Paolo and Francesca illustrates the well-known story of Francesca da Rimini and Paolo Malatesta, the brother and sister-in-law, both married, who fell in love and were murdered by Francesca's outraged husband c.1285. Dante encounters them in the second circle of hell, where carnal sinners are punished, and Francesca describes to him how the love between herself and Paolo had been inspired by reading a romance about Sir Lancelot. This is the incident painted by Hallé, who quoted the relevant passage from Francesca's speech (Inferno, Canto V, Cary's translation) when the picture was exhibited at the New Gallery in 1888:
But at one point
Alone we fell.

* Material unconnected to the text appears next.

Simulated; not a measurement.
{"formula": "RhHf2N2", "space_group": "I4/mmm", "property": "electron–phonon coupling and superconductivity", "method": {"name": "Harmonic phonons and their coupling to the electrons by linear response in r²SCAN, without spin–orbit coupling, and then the isotropic Eliashberg equations, with an assumed μ* of 0.13, the conventional value (arXiv:cond-mat/9604124), which we take at the phonons' root mean square energy", "program": "dft", "known_error": "In our tests on 39 superconductors it gave 0.3 to 5.5 times the measured transition temperature, and typically 1.3 times, on 20 its λ was typically 1.5 times the value inferred from experiment, and a few metals that hardly superconduct, or don't, got transitions of up to 12 K."}, "notes": ["The mesh of phonons stands for a supercell 12 Å wide. The electrons' smearing of 0.4 eV, with which the phonons were calculated, can hide a weak charge-density wave. For the sums over the Fermi surface, the phonons and their coupling were interpolated onto a much denser mesh.", "The anisotropic transition temperature is from equations that let the gap vary over the Fermi surface, and follow the density of states away from the Fermi level.", "A transition temperature of zero means that none was found down to 0.1 K."], "caution": "Some of these results are doubtful; see the notes after them.", "values": {"electron_phonon_coupling_lambda": 0.35, "lambda_by_the_element_that_moves": {"Rh": 0.14, "Hf": 0.15, "N": 0.05}, "three_lowest_branches_share_of_lambda_percent": 47, "most_strongly_coupled_share_of_the_zone_that_gives_half_of_lambda_percent": 37, "superconducting_temperature_K": 0.0, "superconducting_temperature_at_other_mu_star_K": {"0.10": 0.31, "0.16": 0}, "superconducting_temperature_anisotropic_K": 0.48, "sommerfeld_coefficient_with_phonon_enhancement_mJ_per_K2_per_mol_of_formula_units": 4.1, "states_of_both_spins_at_fermi_level_per_eV_per_atom": 0.26, "plasma_energy_eV": 5.3, "root_mean_square_fermi_speed_1e6_m_per_s": 0.71, "coupling_weighted_logarithmic_mean_phonon_energy_meV": 19, "coupling_weighted_root_mean_square_phonon_energy_meV": 30, "lambda_times_mean_square_phonon_energy_meV2": 310, "phonon_energy_below_which_half_of_lambda_lies_meV": 15, "highest_phonon_energy_meV": 83}, "structure": {"cell": {"a": 3.16, "c": 12.286}, "sites": [["Rh", "2a", 0, 0, 0], ["Hf", "4e", 0, 0, 0.3514], ["N", "4e", 0, 0, 0.1708]], "relaxed_in": "r²SCAN", "starting_structure": "a guess, made by putting other elements into another crystal's structure, and relaxing or resizing it with learned potentials"}, "ground_state": {"method": "r²SCAN", "program": "dft", "energy_above_hull_meV_per_atom": 0, "magnetic_order": "none"}, "notes_on_the_results": {"notes": ["With an eighth of the points on the mesh for the Fermi surface, λ comes out within 1%. The full mesh's density of states is within 3% of the converged one. The phonons' own mesh wasn't refined. The phonons were calculated directly at none of the wavevectors that would double the primitive cell, so an instability there could be missed.", "A run warned that the anisotropic equations gave gaps of both signs. An assumed μ* can then stand for too little repulsion, so their transition temperature may be too high."]}, "run_times": {"this_property": ["r²SCAN single point, 2 runs (5 atoms): 5 s (147 k-points) and 9 s (1,600 k-points) on 4 vCPUs (Intel Xeon).", "r²SCAN relaxation (5 atoms, 576 k-points, 5 steps): 12 s on 4 vCPUs (Intel Xeon).", "r²SCAN DFPT electron–phonon coupling with its ground state, Boltzmann resistivity and Eliashberg equations (5 atoms, 675 k-points, 25-point q-mesh, 12,800-point fine k- and q-mesh): 16 min on 60 vCPUs (Intel Xeon).", "Together these used 16 vCPU-hours."]}}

When of that smile we read,
The wished smile, so rapturously kiss'd
By one so deep in love, then he, who ne'er
From me shall separate, at once my lips
All trembling kiss'd. The book and writer both
Were love's purveyors. In its leaves that day
We read no more.
The date and place of the picture's exhibition are significant, for Hallé must have been particularly anxious to make a good impression on this occasion, the opening exhibition of the breakaway gallery on which he had staked so much. Indeed he listed Paolo and Francesca among his 'principal works' in his entry in Who's Who. F.G. Stephens also admired the picture, writing in the Athenaeum: 'It is not only his best work, but far more complete and striking as a design, better put together, more expressive and homogeneous in colour, and more thoroughly drawn than anything we know from his hands. The attitudes are apt and spirited, [although] we care less for Paolo's expression than that of Francesca.'
Stylistically, the picture exemplifies the fusion of academic drawing and Venetian colour already noted as characteristic of Hallé's work, while iconographically it belongs to a long tradition, the subject of the lovers, whether embracing on earth or floating in hell, having enjoyed great popularity in the wake of the Romantic Movement. It occurs among Flaxman's illustrations to Dante published in 1807, and those who attempted it subsequently included Ingres (from 1819, the year that Keats treated it in a sonnet), Blake (1824-7), J.A. Koch (1825-8), Delacroix (1826), Ary Scheffer (1835), C.W. Cope (1837), William Dyce (1837), G.F. Watts (from 1845), D.G. Rossetti (from c. 1846) and Alexander Munro (1852). Hallé, with his international experience and outlook, must have known many of these versions. Ingres had been an early mentor and would have led him back to Flaxman, while as a young man in Rome, interested in the Nazarenes, he had probably seen Koch's fresco in the Casino Massimo. Dyce's painting, also in the Nazarene tradition, was in the Royal Scottish Academy, and Rossetti's various treatments had been much exhibited following the artist's death in 1882. Finally, there was Watts's definitive version of a long-meditated composition (Watts Gallery, Compton), shown at the Grosvenor in 1879, seen there again in his one-man exhibition in the winter of 1881-2, but only finally completed in 1884. This would have been Hallé's immediate precedent, and he may even have thought of his own picture as in some sense a pendant, choosing to work on a similar scale while opting for the alternative subject (Watts had painted the lovers in hell on a canvas 60 x 51in). Hallé's picture appeared seven years after Patience, but it is certainly a late expression of the phenomenon that inspired Gilbert to describe Bunthorne as a 'Francesca da Rimini, miminy piminy, je ne sais quoi young man'.